But many people still don't leave this opportunity untouched to seek the fresh air. A good way to stay in shape in an approachable and effective way: running. Runners, they are by no means deadbeats. Your fitness and ultimately life expectancy will go up by running regularly. But suppose you're just starting, what do you pay attention to? Herewith, five tips from me, for the novice runner.


1. Buy the right shoes

This is really tip number one! If you go running on floppy sandals or just stiff sneakers, you are asking for injuries. Running increases the impact on knees, ligaments, and tendons. If you overdo those right away, you're in for a hard time. Recovery from an overused tendon can take a long time. By the time you have recovered, and your good spirits are gone. So, make sure you have good specific running shoes with appropriate cushioning.


2. Start easy

A big mistake you can make is running for longer stretches right away. Start by walking on your running shoes, build it up a little by alternating every minute with a running interval. For your stamina, this works really well too. In that minute of running, your heart rate goes up and you feel getting tired, exactly what you want to achieve. You use the minute of rest to recover while walking. 


3. Don't set a goal!

This advice sounds contradictory, because you usually start with a goal, right? Getting fitter or losing weight, for example? So, this is a rule to protect you from yourself. Big goals or plans can be demotivating because you expect results too quickly, while the goal is super ambitious. Try to let go of the goal and purely enjoy running and being outside, and be open to all these experiences. 


4. Agree with yourself

For whom did you do this again? Right, for yourself. So the only agreement you make is with yourself. It is your responsibility that you keep it. It helps to take your schedule and block 45 minutes at least 3 times a week and fill that with running. Structure makes for progress. Stick to this.

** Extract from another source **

First-principles data

crystal, space group, system, functional, result
LaIrSi3, I4mm, "Sr substituting for La, 1 in 5", r2SCAN, density of states within about 0.4 eV of the Fermi level 0.283 states/eV per atom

The first few weeks will be tough and you have to get used to the exercise, but you'll soon get used to it and those around you will recognize and accept it when you persevere.


5. Warm-up

Crucial for the long and short term is a good warm-up, especially when you start running really fast. Be kind to your muscles and tendons, and give them time to get used to the labor you're subjecting them to. Turn your feet loose, stretch your thighs, and stretch your calves and ankles. Take 5 minutes to do this.



You walk in the free fresh air, your body is working, you feel the cadence. Look around you and enjoy. Even in stressful situations, or perhaps just in these situations, running can be a wonderful escape to get everything back on track mentally. Vent, de-stress, let your legs carry your body and mind along.